Saturday, March 7, 2015

And so I returned to perusing the Norton Anthology again (dear, dear, Norton Anthology). While many essays were of interest, most seemed to have little connection to comp, and I was unable to locate anything worthy of my final exploratory source (Alas!). Thus thwarted by the official literary imperial that is Norton, I decided to turn to a far more dubious and expansive source: the Google.
After unsuccessful "poetry and college composition" and "poetry and freshmen composition" searches, I searched "poets on teaching college composition," thinking that surely poets' experiences teaching college composition would incorporate poetry. Instead Google decided that what I really needed was to get a Poetry Degree 100% online, and to learn how to teach college mathematics using poetry, and to know the secrets of using my appreciation of poetry to earn a six-figure job! After learning all this, I modified my search and was directed to the Poetry Foundations "Learning Lab." The Learning Lab proved fruitless, as did a general search of the Poetry Foundation, as did another handful of Google searches. Finally, after an hour of interesting but essentially forward-motion-futile searching, I found myself at a loss. Norton had disappointed me, Google had done me dirty, and even the Poetry Foundation remained unsatisfactory. Bugger it all. What next?

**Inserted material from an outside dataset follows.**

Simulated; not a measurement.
{"formula": "Tl3Mn2SbSe6", "space_group": "C2/m", "property": "band gap", "method": {"name": "HSE06, without phonons or spin–orbit coupling", "program": "dft", "known_error": "In our tests HSE06 left no gap in two magnets that are measured to have one of about 1 eV or more."}, "notes": ["The calculation keeps the crystal's symmetry, so it could miss a gap that needs orbitals or charges to order, or atoms to pair.", "The remaining notes are on the crystal's structure and ground state.", "Without a U, r²SCAN+rVV10 can turn an insulating sulfide or selenide with moments into a metal, as r²SCAN did GaV₄S₈ in our tests, though most such metals had no gap in HSE06 either.", "r²SCAN+rVV10 can give a metal moments that are too large, or that the real one lacks, and can choose the wrong order."], "structure": {"cell": {"a": 6.863, "b": 11.85, "c": 7.652, "beta": 107.44}, "sites": [["Tl", "2a", 0, 0, 0], ["Tl", "4g", 0, 0.3388, 0], ["Mn", "4h", 0, 0.1674, 0.5], ["Sb", "2d", 0, 0.5, 0.5], ["Se", "4i", 0.2142, 0, 0.6974], ["Se", "8j", 0.2422, 0.3244, 0.701]], "relaxed_in": "r²SCAN+rVV10", "starting_structure": "a calculated one from the Alexandria database"}, "values": {"band_gap_eV": 0.0}, "ground_state": {"method": "r²SCAN+rVV10", "program": "dft", "energy_above_hull_meV_per_atom": 7, "band_gap_eV": 0.0, "band_gap_with_spin_orbit_eV": 0.0, "magnetic_order": "ferromagnetic"}, "notes_on_the_results": {"notes": ["Neither spin has a gap at the Fermi level in HSE06."]}, "run_times": {"this_property": ["HSE06 single point with band energies (12 atoms, 63 k-points, bands at 14 k-points, spin-polarised): 2.7 min on 16 vCPUs (Intel Xeon).", "HSE06 single point with band energies (12 atoms, 63 k-points, bands at 14 k-points, spin-polarised): 51 s on 32 vCPUs (AMD EPYC).", "PBEsol+U single point, 2 runs (12 atoms, 12 k-points, spin-polarised): 6 to 8 s each on 4 vCPUs (AMD EPYC).", "PBEsol+U search for the lowest filling of the orbitals (12 atoms, 12 k-points, spin-polarised, light settings): 14 s on 4 vCPUs (AMD EPYC).", "Together these used 73 vCPU-minutes."]}}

Well, not knowing what else to do, I began reading back through my previous exploratory blogs and realized I had never turned my attention back to Claudia Rankine's Citizen, a text I had been initially been very curious about exploring for its poetic potential in the composition class. And a text that would most definitely provide a poet's eye view into issues relevant to composition. So to Citizen, for my fifth and final source, I go!

Citizen takes an unflinching look at what it means to be a citizen conscious of the current state of racial relations in "post-racial" America. In it, Rankine brings together traditional verse, prose, and visual elements to explore the place of "blackness" within Western Culture. In the context of this current exploration, I find Citizen particularly relevant for several reasons. First, it deals with current issues of race, pernicious social inequality, prejudice, and privilege, discussions of which have a ready, if not necessary, place in the college composition classroom. Second, when talking about how one might utilize poetry in composition, Citizen presents itself as an answer. Citizen itself operates as a model of what it looks like to incorporate various mediums and strategies of rhetoric into one cohesive work, a work that brings together poetry, prose, and visual elements toward a single end. Third, Citizen exemplifies how we as individuals best, most fully, consider language not simply as essay, or as argument, or as poetry, or as prose, or as visual rhetoric, or as solipsistic reflection, or as a product of the other, or as oppressive power, or as any other single dimension, but as a compilation and more than sum of all of these various elements. In short, Citizen provides an example of how to might look at language holistically, and thus, for me, points the way toward a more holistic approach to teaching composition.

So, to answer the hypothetical from earlier in the essay, yes Citizen could be the book on that table. Further, to get back to the original question, yes poetry can and, I believe, should have a vital role in the composition classroom. This role certainly includes helping to teach style, and rhetorical analysis, and close reading, and rhetorical grammar, and the joy of language for language sake. Yet even beyond all this, the place of poetry in composition studies is to facilitate a more holistic approach to language: how it is invented, arranged, stylized, remembered, and delivered, how it comes to take on both individual and collective importance in the world within which we live. It is this holistic approach, exemplified by Rankine's Citizen, I'm eager to continue to explore for my own composition classes.

Rankine, Claudia. Citizen. Minneapolis: Gray Wolf, 2014. Print.